The Courage of Love
If I knew that today would be the last time I’d see you, I would hug you tight and pray the Lord be the keeper of your soul. If I knew that this would be the last time you pass through this door, I’d embrace you, kiss you, and call you back for one more. If I knew that this would be the last time I would hear your voice, I’d take hold of each word to be able to hear it over and over again. If I knew this is the last time I see you, I’d tell you I love you, and would not just assume foolishly you know it already. — Gabriel Garcia Marquez
‘Reflective insights may arise like the lotus from the still lake of meditation, while creative insights come at the raw and tender edge of confrontation at the borderlines where we are most sensitive and exposed — and curiously most alone. To meet you, I must risk myself as I am. The naked human is challenged. It would be safer reflecting alone than confronting you. And even the favorite dictum of reflective psychology — a psychology which has consciousness rather than love as its main goal — ‘Know thyself’’ will be insufficient for a creative psychology. Not ‘Know thyself’ through reflection, but ‘Reveal thyself’, which is the same as the commandment to love, since nowhere are we more revealed than in our loving’.
— James Hillman
Age cannot manage to empty either sensual pleasure of its attractiveness or the whole world of its charm. On the contrary, I was more easily disgusted at twenty, and I was less satisfied with life. I embraced less boldly; I breathed less deeply; and I felt myself to be less loved. Perhaps also I longed to be melancholy; I had not yet understood the superior beauty of happiness. — Andre Gide
That little piece by Marquez is full of affection and tenderness. Andre Gide describes his journey toward releasing himself from the strictures of judgement as he grew more human, more capable of acceptance. Hillman notes the difference between the light of awareness and the courage of love.

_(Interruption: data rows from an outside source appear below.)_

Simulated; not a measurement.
{"formula": "GdNbO4", "space_group": "I4_1/a", "property": "relaxed structure and formation energy", "method": {"name": "r²SCAN", "program": "dft", "known_error": "On oxides and halides in our tests, it missed measured formation enthalpies by 0.07 eV per atom and volumes by 1% on average. Its competing phases and elements may have used one too. Put on one zero, their energies agreed within 0.13 meV per atom in nine of ten, but about one magnetic run in fifty ended in another state."}, "notes": ["A learned potential took the relaxation's first steps, and DFT finished it. No distortion of lower symmetry was looked for, except any that an order of spins or orbitals brings, so the crystal may be unstable against one.", "The hull is built from a list of measured and predicted phases of these elements, in the same method. Most of those were relaxed by a learned potential and then loosely by DFT, which in a few left the potential's cell as it was.", "In our tests the cohesive energies of 22 transition metals missed by 0.4 eV per atom on average, and a compound carries its elements' errors in proportion.", "The formation energy is relative to ferromagnetic hcp Gd, bcc Nb and O₂ molecules.", "In a wide-gap oxide of Ti, V, Nb, Ta, Mo or W, the gap in r²SCAN is typically 0 to 15% below the measured edge of absorption, by our tests.", "r²SCAN can choose the wrong magnetic order, or give one to a crystal that really has none."], "caution": "Some of these results are doubtful; see the notes after them.", "values": {"formation_energy_eV_per_atom": -3.41, "energy_above_hull_meV_per_atom": 0, "cohesive_energy_eV_per_atom": 7.05, "band_gap_eV": 4.41, "gap_is_direct": false, "least_direct_gap_eV": 4.55, "density_g_per_cm3": 6.8, "volume_Å3_per_atom": 12.79, "magnetic_order": "antiferromagnetic", "kind_of_order_is_decided_in_this_method": true, "net_moment_μB_per_formula_unit": 0.0, "dimensions_of_bonding": 3, "is_polar": false, "nearest_neighbours_Å": {"Nb–O": 1.87, "Gd–O": 2.38}, "neighbours": {"Gd": "8 O (4 at 2.38 and 4 at 2.41 Å) [GdO₈ triangular dodecahedron]", "Nb": "4 O at 1.87 Å [NbO₄ tetrahedron, angles 106 to 116°]", "O": "1 Nb at 1.87 Å and 2 Gd at 2.38 and 2.41 Å"}, "shortest_distances_of_other_pairs_Å": {"Gd–Nb": 3.71, "Gd–Gd": 3.83, "Nb–Nb": 3.83}, "lowest_mixture_of_other_formulas": [{"formula": "Gd3NbO7", "space_group": "C222_1", "share_of_atoms": 0.611, "formation_energy_eV_per_atom": -3.56, "structure_is_from": "the Materials Project"}, {"formula": "Nb2O5", "space_group": "C2/c", "share_of_atoms": 0.389, "formation_energy_eV_per_atom": -2.889, "structure_is_from": "the Materials Project"}], "energy_above_that_mixture_meV_per_atom": -110}, "measured": ["Measured on GdNbO4 (monoclinic fergusonite, C2/c): band gap 4.93 eV (powder, UV-vis diffuse reflectance)."], "structure": {"origin_choice": 2, "cell": {"a": 5.25, "c": 11.139}, "sites": [["Gd", "4a", 0, 0.25, 0.125], ["Nb", "4b", 0, 0.25, 0.625], ["O", "16f", 0.1732, -0.0018, 0.2863]], "relaxed_in": "r²SCAN", "before_relaxation": {"source": "a calculated one from the Open Quantum Materials Database", "space_group": "I4_1/a", "origin_choice": 2, "cell": {"a": 5.237, "c": 11.073}, "sites": [["Gd", "4a", 0, 0.25, 0.125], ["Nb", "4b", 0, 0.25, 0.625], ["O", "16f", 0.1779, 0.0005, 0.2846]]}}, "notes_on_the_results": {"notes": ["The lowest orders that were compared lie within 1 meV per magnetic atom of each other, so in this method the crystal would order only below about 10 K, if at all, unless other pairs of spins couple more strongly.", "In a separate calculation of its elastic constants at 0 K, a strain lowered the structure's energy, so it came out mechanically unstable. These values are for it undistorted.", "Another structure of this formula, one from the Materials Project in space group C2/c, lies 3 meV per atom below the crystal, which counts as a tie, and has nearly the same volume.", "The relaxed crystal is itself among the listed phases, one built by analogy with a form of YNbO₄.", "The band gap is indirect, from the zone-boundary point k = (0, 0, 1) to a point near k = (0.54, 0.42, 0.02). The least direct gap lies at the zone-boundary point k = (0, 0, 1). Here k is in the reciprocal axes of the conventional cell."]}, "run_times": {"relaxation_and_ground_state": ["The learned potential PET-OMat, first guess at the structure, which DFT may not use (12 atoms): 9 s on 4 vCPUs (Intel Xeon).", "r²SCAN single point, 8 runs (12 atoms, spin-polarised): from 8 s (75 k-points, light settings) to 18 s (245 k-points) on 4 vCPUs (AMD EPYC), summing to 90 s.", "r²SCAN single point, 4 runs (24 atoms, spin-polarised, light settings): from 8 s to 15 s (both of those: 36 k-points) on 16 vCPUs, summing to 49 s.", "r²SCAN relaxation (12 atoms, 75 k-points, spin-polarised, 5 steps): 5 s on 16 vCPUs (AMD EPYC).", "r²SCAN single point with band energies, 3 runs (12 atoms, 245 k-points, spin-polarised): from 9 s (bands at 18 k-points) to 16 s (bands at 82 k-points) on 16 vCPUs (AMD EPYC), summing to 35 s.", "Together these used 30 vCPU-minutes."]}}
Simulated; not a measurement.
{"formula": "Sc2Zr4Al3N3", "space_group": "C2/c", "property": "electric field gradients and quadrupole couplings", "method": {"name": "r²SCAN", "program": "dft", "known_error": "In our tests on 74 crystals, 83 quadrupole couplings of various elements lay typically 10% from the measured ones, and within 25% four times in five, though small ones can be far off."}, "notes": ["The gradients are for atoms at rest. Vzz is the tensor's principal value of largest size. A coupling is the size of eQVzz/h, for the isotope's tabulated quadrupole moment Q (Stone, IAEA, INDC(NDS)-0833, 2021). A site's number counts its element's sites in the structure's order."], "caution": "Some of these results are doubtful; see the notes after them.", "structure": {"cell": {"a": 9.741, "b": 5.625, "c": 14.699, "beta": 102.75}, "sites": [["Sc", "8f", 0.054, 0.0826, 0.9145], ["Zr", "8f", 0.1121, 0.4156, 0.0865], ["Zr", "8f", 0.2218, 0.4173, 0.4135], ["Al", "4e", 0, 0.5781, 0.25], ["Al", "8f", 0.1698, 0.0865, 0.2503], ["N", "4c", 0.25, 0.25, 0], ["N", "8f", 0.0829, 0.2486, 0.5]], "relaxed_in": "r²SCAN", "starting_structure": "a calculated one from the Open Quantum Materials Database"}, "values": {"sites": {"Sc": {"Vzz_1e21_V_per_m2": 1.31, "asymmetry": 0.08, "isotope": "45Sc", "quadrupole_coupling_size_MHz": 6.98, "highest_NQR_line_MHz": 1.5}, "Zr1": {"Vzz_1e21_V_per_m2": 3.43, "asymmetry": 0.14, "isotope": "91Zr", "quadrupole_coupling_size_MHz": 14.6, "highest_NQR_line_MHz": 4.37}, "Zr2": {"Vzz_1e21_V_per_m2": 3.45, "asymmetry": 0.11, "isotope": "91Zr", "quadrupole_coupling_size_MHz": 14.7, "highest_NQR_line_MHz": 4.39}, "Al1": {"Vzz_1e21_V_per_m2": -5.22, "asymmetry": 0.08, "Vzz_axis": "at 38° to its shortest bond (to Zr)", "isotope": "27Al", "quadrupole_coupling_size_MHz": 18.5, "highest_NQR_line_MHz": 5.55}, "Al2": {"Vzz_1e21_V_per_m2": -5.27, "asymmetry": 0.08, "Vzz_axis": "at 38° to its shortest bond (to Zr)", "isotope": "27Al", "quadrupole_coupling_size_MHz": 18.7, "highest_NQR_line_MHz": 5.59}, "N1": {"Vzz_1e21_V_per_m2": -0.11, "asymmetry": 0.94, "isotope": "14N", "quadrupole_coupling_size_MHz": 0.053, "highest_NQR_line_MHz": 0.052}, "N2": {"Vzz_1e21_V_per_m2": -0.14, "asymmetry": 0.1, "isotope": "14N", "quadrupole_coupling_size_MHz": 0.067, "highest_NQR_line_MHz": 0.052}}}, "ground_state": {"method": "r²SCAN", "program": "dft", "energy_above_hull_meV_per_atom": 121, "magnetic_order": "none"}, "notes_on_the_results": {"notes": ["By Löwdin's projections, Al1's p orbital along the axis of Vzz holds 1.07 electrons, and the two across it 0.66 each on average; Al2's p orbital along the axis of Vzz holds 1.07 electrons, and the two across it 0.65 each on average. These counts move charge from anions to cations, so they compare only between sites with like neighbours, and to about 0.03 electron. In our tests such counts followed large changes of a gradient, but not always those of about 10%.", "At Sc, Zr1, Zr2, N1 and N2, a coarser mesh of k-points may change the gradient by up to a quarter, or by 0.04 × 10²¹ V/m² where it is small.", "Where the asymmetry is near 1, Vzz's sign and axis say little."]}, "run_times": {"this_property": ["r²SCAN single point with electric field gradients, 2 runs (24 atoms): 22 s (243 k-points) and 52 s (576 k-points) on 16 vCPUs (Intel Xeon).", "r²SCAN single point (24 atoms, 243 k-points): 50 s on 16 vCPUs (Intel Xeon).", "Together these used 33 vCPU-minutes."]}}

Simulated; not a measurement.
{"formula": "Hf4AuSb", "space_group": "C2/m", "property": "Bader charges", "method": {"name": "r²SCAN, with Bader's analysis of the density", "program": "our DFT code", "known_error": "In our tests on over 100 crystals, our DFT code's and VASP's mean charges of an element differed by 0.01 e in the median, and by about 0.3 e at most, in perchlorates, where our DFT code's match a calculation with all the electrons."}, "notes": ["Sites are numbered by element in the order of the structure's list, and are given only where an element's atoms differ by 0.05 e or more.", "A Bader charge is not an oxidation state: in a salt it's usually smaller, and in an alloy it also counts how the atoms share the space.", "Our own script averages the atoms' charges, and gives any maximum of the density on a bond between two like atoms of a non-metal or metalloid to those atoms.", "Electrons between the atoms, as in an electride, count as an atom's unless the density has a maximum there.", "The values leave out spin–orbit coupling."], "structure": {"cell": {"a": 4.987, "b": 10.207, "c": 4.956, "beta": 93.47}, "sites": [["Hf", "4g", 0, 0.3361, 0], ["Hf", "4h", 0, 0.1625, 0.5], ["Au", "2a", 0, 0, 0], ["Sb", "2d", 0, 0.5, 0.5]], "relaxed_in": "r²SCAN", "starting_structure": "a calculated one from the Alexandria database"}, "values": {"mean_charges_e": {"Hf": 0.74, "Au": -1.67, "Sb": -1.3}, "charges_of_unlike_sites_e": {"Hf1": 0.87, "Hf2": 0.61}, "mean_basin_volumes_Å3": {"Hf": 18.3, "Au": 25.7, "Sb": 26.9}}, "ground_state": {"method": "r²SCAN", "program": "our DFT code", "energy_above_hull_meV_per_atom": 96, "magnetic_order": "none"}, "run_times": {"this_property": ["Our DFT code, r²SCAN single point with Bader charges (6 atoms, 720 k-points): 85 s on 4 vCPUs (Intel Xeon)."]}}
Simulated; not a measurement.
{"formula": "Sc7Cl12", "space_group": "R3", "property": "orbital make-up of the electronic states", "method": {"name": "r²SCAN, with Löwdin's projections of the states", "program": "our DFT code", "known_error": "In our tests on 61 crystals, our DFT code and VASP agreed within 0.05 eV on a centre and 1 point on a share nine times in ten, but another choice of orbitals often changes a share by 10 to 60% of itself, and typically moves a centre by 0.1 eV, or by 0.3 for an early metal's d and 0.7 for a metal's p."}, "notes": ["Our DFT code projects the states on free atoms' orbitals, made orthogonal by Löwdin's method, and our own script averages over energy, so counts and shares are approximate.", "A shell's centre is the mean energy of the middle 80% of its filled states, over all its element's atoms, and its marks are the means around their 10% and 90% points. Its count includes its share of the bonds, so a formally empty shell has one too.", "Energies are from the valence-band top, and states are counted down to −17 eV. A shell may have gaps between its marks, so its centre is a mean and needn't be a level. Weight in a distant band can pull a mark far out, and the centre too.", "The shares of the highest filled and the lowest empty state are means over any states that are degenerate with them. Those within 0.3 eV can differ, since a flatter band nearby can outweigh that state.", "The rest of the states lies in shells that aren't named, such as most elements' outer s, or in no orbital, as between the atoms. Most metals' empty p shells aren't projected on, so their neighbours' counts and shares take in part of that weight.", "The d shell of Sc is wide enough to take in part of the neighbours' states, so its weight in the filled states can be too high.", "The remaining notes are on the crystal's structure and ground state.", "r²SCAN can choose the wrong magnetic order, or give one to a crystal that really has none."], "caution": "The crystal's structure or ground state is in some doubt; see the notes after the results.", "structure": {"cell": {"a": 13.04, "c": 8.891}, "sites": [["Sc", "3a", 0, 0, 0], ["Sc", "9b", 0.0429, 0.8837, 0.3288], ["Sc", "9b", 0.1636, 0.0444, 0.6254], ["Cl", "9b", 0.0234, 0.439, 0.139], ["Cl", "9b", 0.0482, 0.875, 0.8163], ["Cl", "9b", 0.1032, 0.7466, 0.1521], ["Cl", "9b", 0.1861, 0.0519, 0.1449]], "relaxed_in": "r²SCAN", "starting_structure": "a calculated one from the Materials Project"}, "values": {"filled_shells": {"Sc 3d": {"electrons_per_atom": 1.7, "centre_eV": -2.43, "lower_mark_eV": -6.3, "upper_mark_eV": -0.2}, "Cl 3p": {"electrons_per_atom": 5.5, "centre_eV": -5.55, "lower_mark_eV": -6.7, "upper_mark_eV": -4.4}}, "shares_within_0.3_eV_of_the_valence_band_top_percent": {"Sc 3d": 85, "Cl 3p": 10, "the rest": 5}, "shares_within_0.3_eV_of_the_conduction_band_bottom_percent": {"Sc 3d": 89, "Cl 3p": 7, "the rest": 4}, "shares_of_the_highest_filled_state_percent": {"Sc 3d": 86, "Cl 3p": 10, "the rest": 4}, "shares_of_the_lowest_empty_state_percent": {"Sc 3d": 89, "Cl 3p": 7, "the rest": 5}}, "ground_state": {"method": "r²SCAN", "program": "our DFT code", "energy_above_hull_meV_per_atom": 22, "magnetic_order": "antiferromagnetic"}, "notes_on_the_results": {"notes": ["The remaining notes are on the crystal's structure and ground state.", "The crystal's relaxation began in space group R-3 with 19 atoms in the primitive cell, and didn't keep that symmetry.", "Without a U, the gap in r²SCAN of a compound with moments on an open d shell can be several times too narrow."]}, "run_times": {"this_property": ["Our DFT code, r²SCAN single point with density of states (38 atoms, 3×3×3 k-mesh, 6×6×6 k-mesh for the density of states, spin-polarised): 3.5 min on 16 vCPUs (AMD EPYC)."]}}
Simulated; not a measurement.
{"formula": "Hf2CoIr", "space_group": "P4/mmm", "property": "magnetic ground state among collinear orders", "method": {"name": "r²SCAN", "program": "dft", "known_error": "On metals of V to Ni other than oxides and halides in our tests, it told rightly whether a magnet has a net moment or is an antiferromagnet in 82 of 96, made strong magnets' net moments 14% too large on average, and gave moments to 13 of 22 that have no magnetic order. Its competing phases and elements may have used any of our builds. Put on one zero, their energies agreed within 0.13 meV per atom in nine of ten, but about one magnetic run in fifty ended in another state."}, "notes": ["The moments are spins alone, and a site's is that within a sphere whose radius is about 0.4 of its atom's shortest bond.", "The values with spin–orbit coupling rest on a further run, with no atom moved and the spins started along c. All the others leave it out.", "Moments that are too large can reverse the polarisation's sign, as they do in iron.", "r²SCAN puts the magnetic metals Cr, Fe and Co too low in energy beside many of their compounds, so one that has been made can seem unstable, most of all where that element is among its competing phases.", "In our tests r²SCAN made most magnetic metals' net moments too large, a few by over half. A weak moment can be several times too large, and even a large one may not be real."], "caution": "Some of these results are doubtful; see the notes after them.", "values": {"magnetic_order": "ferrimagnetic", "kind_of_order_is_decided_in_this_method": true, "net_moment_μB_per_formula_unit": 0.13, "magnetisation_T": 0.023, "site_moments_μB": {"Hf": [0.06, -0.06], "Co": [1.61, -1.61], "Ir": 0.17}, "spin_polarisation_at_fermi_level_percent": -3, "with_spin_orbit": {"sizes_of_spin_moments_μB": {"Co": 1.63, "Ir": 0.2}, "net_spin_moment_μB_per_formula_unit": 0.17}, "without_it_on_the_same_k_points": {"sizes_of_spin_moments_μB": {"Co": 1.62, "Ir": 0.21}, "net_spin_moment_μB_per_formula_unit": 0.18}, "list_of_orders": [{"order": "parallel spins", "energy_meV_per_magnetic_atom": 0}, {"order": "the ground state's order (spins opposed in none of the Co–Co pairs at 3.23 Å, all at 6.41 Å and none at 6.46 Å)", "energy_meV_per_magnetic_atom": 7.6}, {"order": "spins opposed in 1/4 of the Co–Co pairs at 3.23 Å, none at 6.41 Å and half at 6.46 Å", "energy_meV_per_magnetic_atom": 26}, {"order": "spins opposed in half of the Co–Co pairs at 3.23 Å, none at 6.41 Å and none at 6.46 Å", "energy_meV_per_magnetic_atom": 72}, {"order": "spins opposed in all of the Co–Co pairs at 3.23 Å, none at 6.41 Å and none at 6.46 Å", "energy_meV_per_magnetic_atom": 76}]}, "structure": {"cell": {"a": 3.197, "c": 6.536}, "sites": [["Hf", "2g", 0, 0, 0.2417], ["Co", "1c", 0.5, 0.5, 0], ["Ir", "1d", 0.5, 0.5, 0.5]], "relaxed_in": "r²SCAN", "starting_structure": "a calculated one from the Alexandria database"}, "ground_state": {"method": "r²SCAN", "program": "dft", "energy_above_hull_meV_per_atom": 29}, "notes_on_the_results": {"notes": ["By their coarse meshes of k-points, the list's energies can be several meV off.", "The polarisation is averaged over about 0.1 eV, and is negative since it favours the minority spin.", "The crystal lies 29 meV per atom above another structure of this formula, one from the Materials Project in space group Fm-3m.", "Spins are parallel out to 6.39 Å, and opposed in all of the Co–Co pairs at 6.54 Å and in none at 7.15 Å.", "This is the lowest state found from eight collinear starts. The list's distances and energies, per Co, are from rougher runs with fewer k-points, on the structure relaxed from parallel spins. With the two compared states relaxed and with the full k-points, this state lies 10.2 meV per Co below parallel spins. The list leaves out further states, from +76 up.", "This order ends lower than in the list, after a relaxation that strains the crystal by up to 1.9%."]}}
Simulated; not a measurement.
{"series": "Adsorption of the compounds MMe3 on hydroxylated monoclinic ZrO₂(-111), with 4.5 bridging OH per nm²", "what_changes": "the central atom M", "about": "These values are gathered from the members' own records, and the series may have further members that aren't given here. A pair of members is compared in the methods that have both. The methods disagree on it if two put it in opposite orders, each by more than any stated margin, and it's otherwise too close to tell if one is within that margin. Signs are counted likewise. A percentage is null where the mean size is within the margin. Agreement between methods doesn't show that they're right.", "quantities": [{"quantity": "adsorption energy, in eV", "methods_and_checks": ["Plane-wave PAW DFT, with one adsorbate in a periodic slab's cell. A learned potential proposed the poses, r²SCAN+rVV10 relaxed the best, and the other functionals took its lowest structure, which they relaxed again on metals and left as it was elsewhere, so another form may be lower in them. Each value is for the lowest structure found in which the adsorbate stays whole, counted from the clean slab and the free adsorbate, and is negative for binding. A member that reacted in every start has no such value, and is missing. Reactions weren't searched for and no barrier was calculated, so a member with no remark on a lower product may be only metastable too. Members can also differ in their cell, as each one's coverage shows, and unlike surfaces in their slab's thickness and in how fully they're ended."], "members": [{"member": "BMe3", "note": "0.8 per nm²; B bonded to the surface's O at 1.58 Å, with 1 Zr–O bond of the slab opened; its class is unchecked against measurements", "r²SCAN+rVV10": -1.07, "rev-vdW-DF2": -0.81, "RPBE-D3": -0.72, "HSE06-D3": -1.18, "ωB97M-V": -1.17}, {"member": "GaMe3", "note": "0.8 per nm²; Ga bonded to the surface's O at 2.04 Å, with 1 Zr–O bond of the slab opened; its class is unchecked against measurements", "r²SCAN+rVV10": -1.37, "rev-vdW-DF2": -1.05, "RPBE-D3": -1.1, "HSE06-D3": -1.5, "ωB97M-V": -1.37}, {"member": "InMe3", "note": "0.8 per nm²; In bonded to the surface's O at 2.23 Å, with 1 Zr–O bond of the slab opened; its class is unchecked against measurements", "r²SCAN+rVV10": -1.41, "rev-vdW-DF2": -1.02, "RPBE-D3": -1.0, "HSE06-D3": -1.53, "ωB97M-V": -1.42}], "agreement": {"margin": 0.05, "all methods": {"on_each_member's_sign": {"agree": 3, "disagree": 0}, "on_each_pair's_order": {"agree": 2, "disagree": 0, "too_close_to_tell": 1}}, "rev-vdW-DF2 against r²SCAN+rVV10": {"on_each_member's_sign": {"agree": 3, "disagree": 0}, "on_each_pair's_order": {"agree": 2, "disagree": 0, "too_close_to_tell": 1}, "mean_difference": 0.323, "mean_absolute_difference_as_percent_of_the_mean_size": 25.2, "mean_absolute_difference_in_changes_between_members_as_percent_of_their_mean_size": 38.2}, "RPBE-D3 against r²SCAN+rVV10": {"on_each_member's_sign": {"agree": 3, "disagree": 0}, "on_each_pair's_order": {"agree": 2, "disagree": 0, "too_close_to_tell": 1}, "mean_difference": 0.343, "mean_absolute_difference_as_percent_of_the_mean_size": 26.8, "mean_absolute_difference_in_changes_between_members_as_percent_of_their_mean_size": 41.2}, "HSE06-D3 against r²SCAN+rVV10": {"on_each_member's_sign": {"agree": 3, "disagree": 0}, "on_each_pair's_order": {"agree": 2, "disagree": 0, "too_close_to_tell": 1}, "mean_difference": -0.12, "mean_absolute_difference_as_percent_of_the_mean_size": 9.4, "mean_absolute_difference_in_changes_between_members_as_percent_of_their_mean_size": 5.9}, "ωB97M-V against r²SCAN+rVV10": {"on_each_member's_sign": {"agree": 3, "disagree": 0}, "on_each_pair's_order": {"agree": 2, "disagree": 0, "too_close_to_tell": 1}, "mean_difference": -0.0367, "mean_absolute_difference_as_percent_of_the_mean_size": 2.9, "mean_absolute_difference_in_changes_between_members_as_percent_of_their_mean_size": 29.4}}}]}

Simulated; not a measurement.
{"formula": "CaYbAsBr", "space_group": "R3m", "property": "Bader charges", "method": {"name": "r²SCAN+rVV10, with Bader's analysis of the density", "program": "our DFT code", "known_error": "In our tests on over 100 crystals, our DFT code's and VASP's mean charges of an element differed by 0.01 e in the median, and by about 0.3 e at most, in perchlorates, where our DFT code's match a calculation with all the electrons."}, "notes": ["A Bader charge is not an oxidation state: in a salt it's usually smaller, and in an alloy it also counts how the atoms share the space.", "Our own script averages the atoms' charges, and gives any maximum of the density on a bond between two like atoms of a non-metal or metalloid to those atoms.", "Electrons between the atoms, as in an electride, count as an atom's unless the density has a maximum there.", "The values leave out spin–orbit coupling.", "The remaining notes are on the crystal's structure and ground state.", "r²SCAN binds trivalent Yb too weakly, by about 0.6 eV for each Yb atom beyond its usual error, and divalent YbCl₂ by 0.4, in our tests against measurement."], "caution": "The crystal's structure or ground state is in some doubt; see the notes after the results.", "values": {"mean_charges_e": {"Ca": 1.44, "Yb": 1.44, "As": -1.97, "Br": -0.9}, "mean_basin_volumes_Å3": {"Ca": 14.5, "Yb": 17.8, "As": 38.1, "Br": 36.8}}, "structure": {"cell": {"a": 4.239, "c": 20.674}, "sites": [["Ca", "3a", 0, 0, 0], ["Yb", "3a", 0, 0, 0.4764], ["As", "3a", 0, 0, 0.7396], ["Br", "3a", 0, 0, 0.237]], "relaxed_in": "r²SCAN+rVV10", "starting_structure": "a calculated one from the Open Quantum Materials Database"}, "ground_state": {"method": "r²SCAN+rVV10", "program": "our DFT code", "energy_above_hull_meV_per_atom": 29, "magnetic_order": "none"}, "notes_on_the_results": {"notes": ["The remaining notes are on the crystal's structure and ground state.", "r²SCAN puts ytterbium's filled 4f states too high, which often closes a gap. In that functional the crystal's electrons nearly fill whole bands, so the real one may well be a semiconductor.", "Spin–orbit coupling takes the ground state's density of states at the Fermi level from 0.37 to 0.64 per eV per atom. So large a change may come from a sharp peak, and is then unreliable."]}, "run_times": {"this_property": ["Our DFT code, r²SCAN+rVV10 single point with Bader charges (4 atoms, 2,048 k-points): 76 s on 4 vCPUs (Intel Xeon)."]}}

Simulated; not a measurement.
{"formula": "CsCaI2Cl", "space_group": "P4/mmm", "property": "spin–orbit splittings at the band edges", "method": {"name": "r²SCAN with spin–orbit coupling", "program": "dft", "known_error": "In our tests on 11 semiconductors with no atom heavier than tellurium, r²SCAN's split-off energies were typically 5% under the measured ones (in Carrier and Wei, arXiv:cond-mat/0403409), while its gaps are usually too narrow, and its spin splittings have had only one test against measurement (Sakano et al., arXiv:1205.3005)."}, "notes": ["The bands, and so the gap, were made self-consistent with spin–orbit coupling, with no atom moved.", "The crystal has an inversion, which with time reversal keeps every level twofold, so no band's spins are split.", "The remaining notes are on the crystal's structure and ground state.", "The gap of a halide in r²SCAN+rVV10 is typically 25 to 35% too narrow, by our tests.", "With spin–orbit coupling a gap in r²SCAN+rVV10 is usually too narrow, so it needn't be nearer the real one than the gap without."], "structure": {"cell": {"a": 6.184, "c": 5.299}, "sites": [["Cs", "1a", 0, 0, 0], ["Ca", "1d", 0.5, 0.5, 0.5], ["I", "2e", 0, 0.5, 0.5], ["Cl", "1c", 0.5, 0.5, 0]], "relaxed_in": "r²SCAN+rVV10", "starting_structure": "a calculated one, made by putting other elements into a structure from the Materials Project or the Crystallography Open Database and relaxing it with the learned potential PET-OMat"}, "values": {"r²SCAN_gap_without_the_coupling_eV": 4.36, "r²SCAN_gap_with_the_coupling_eV": 4.19, "valence_top_at": "A", "conduction_bottom_at": "Γ", "valence_spin_splitting_meV": 0, "valence_spin_splitting_coefficient_α_eV_Å": 0, "conduction_spin_splitting_meV": 0, "conduction_spin_splitting_coefficient_α_eV_Å": 0}, "ground_state": {"method": "r²SCAN+rVV10", "program": "dft", "energy_above_hull_meV_per_atom": 28, "magnetic_order": "none"}, "notes_on_the_results": {"notes": ["Without the coupling, neither edge is a threefold level that lies clear of the other bands, so no split-off energy is given.", "The remaining notes are on the crystal's structure and ground state.", "The crystal's relaxation began in space group I4/mcm with 10 atoms in the primitive cell, and ended within 0.03 Å of the higher symmetry of space group P4/mmm."]}, "run_times": {"this_property": ["r²SCAN single point, 2 runs (5 atoms): 9 s (48 k-points) and 12 s (180 k-points) on 4 vCPUs (Intel Xeon).", "r²SCAN single point with band energies, 2 runs (5 atoms, 48 k-points): 9 s (bands at 6 k-points) and 19 s (bands at 55 k-points) on 4 vCPUs (Intel Xeon).", "r²SCAN+SOC single point with band energies (5 atoms, 48 k-points, with a search for the band edges over many further k-points): 4 s on 16 vCPUs (AMD EPYC).", "Together these used 4.3 vCPU-minutes."]}}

I was long attracted to a quality in Latin languages that seemed to be a mix of aesthetic beauty and romance. Of course I learned as I grew up that English and German can express poetry, love and beauty just as masterfully. The Romance languages don’t have a corner on that market. It’s just that I associated the sound of spoken languages with what they aroused in me when I heard them.
I wanted out of English. I wanted to make sounds that had sensuality and liveliness inherent in them. I idealized French and Italian. English has a broad vocabulary and an extensive reach, but I thought it was only a language of business and technology. I was looking for a language of art and beauty, poetry and the soul.
It’s common to feel a lack of love in this time in the world, both on a personal and universal level. If we’re paying attention we see how that feeling originates in our own hearts. We ourselves are responsible for the state of affairs in the world. If we would change the world, that’s where we need to turn our attention.
Just like everyone else, I imagined that the love I sought was external to me. It was something that I could grasp and conquer. It appeared to me in symbolic guise. I projected something in me I was not yet conscious of.
This is our task as humans now, to love, to love others, the world, life, the life force, living itself. It is not in being brilliant. That’s not enough. It’s in seeing with the eye of the heart and living with a lively sense of connectedness. It’s in being fully human.